### Task objective
List the four comedians who join David Mitchell in the transcript of The Unbelievable Truth.

### Given passage
In the chair, please welcome David Mitchell.
on truth and lies. In the chair, please welcome David Mitchell.
Hello and welcome to The Unbelievable Truth, the panel show about incredible truths and barely credible lies. I'm David Mitchell. This week I'm joined by four comedians, all
of whom can be defined by one word, available. Please welcome Miles Jupp, Sarah Pascoe,
Lloyd Langford and Henning Vane.
The rules are as follows.
Each panellist will present a lecture
that should be entirely false,
save for five pieces of true information,
which they should attempt to smuggle past their opponents,
cunningly concealed amongst the lies.
Points are scored by truths that go unnoticed,
while other panellists can win points if they spot a truth
or lose points if they mistake a lie for a truth.
First up is Lloyd Langford.
Lloyd, your subject is magic,
both the art of using spells to control supernatural forces
and the practice of performing tricks and illusions by sleight of hand.
Off you go, Lloyd. Fingers on buzzers, the rest of you.
In 1998, Paul Zenon was expelled from the Magic Circle
for revealing one of magic's best-kept secrets,
how David Copperfield managed to date Claudia Schiffer.
Apparently, it was all done with blindfolds and interlinking chains.
All magicians have to sign up to the Conjurer's Code of Conduct,
which states that the only permitted facial hair is a goatee,
wands cannot be longer than 12 inches,
and rabbits should not spend more than 45 minutes inside a hat without a 10-minute comfort break.

### Material shown
DFT results

DFT (PBE) run on alpha-GeTe (R3m) finished: calculated band gap = 0.6 eV [lab value: optical gap = 0.8 eV (crystalline, approximate absorption edge, probably Burstein-shifted above the true gap)]
B3LYP run on zinc blende aluminum phosphide (F-43m) finished: calculated band gap = 3.0 eV [lab value: band gap = 2.45 eV (300 K)]
DFT (PBE) run on In2AlN3 (I-4m2) finished: calculated band gap = 0.4 eV
DFT (PBE) run on Cs2NaInF6 (Fm-3m) finished: calculated band gap = 5.4 eV
HSE03 run on rock salt lithium chloride finished: calculated band gap = 7.7 eV [lab value: band gap = 9.5 eV (approximate, exciton absorption not clearly separated, optical absorption)]
HSE06@PBE run on chalcopyrite lithium gallium telluride, under 1 GPa finished: calculated band gap = 2.3 eV [lab value: LiGaTe2 (I-42d) at ambient pressure: band gap = 2.41 eV]
SCAN run on gallium nitride, (0001) plane strained biaxially by -1% finished: calculated band gap = 2.3 eV [lab value: unstrained GaN (hexagonal, P63mc): band gap = 3.5 eV (0 K)]
DFT (r2SCAN) run on NaNCO (R3m), (0001) plane strained biaxially by +2.4% finished: calculated band gap = 4.9 eV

### Written answer
Miles Jupp, Sarah Pascoe, Lloyd Langford and Henning Vane.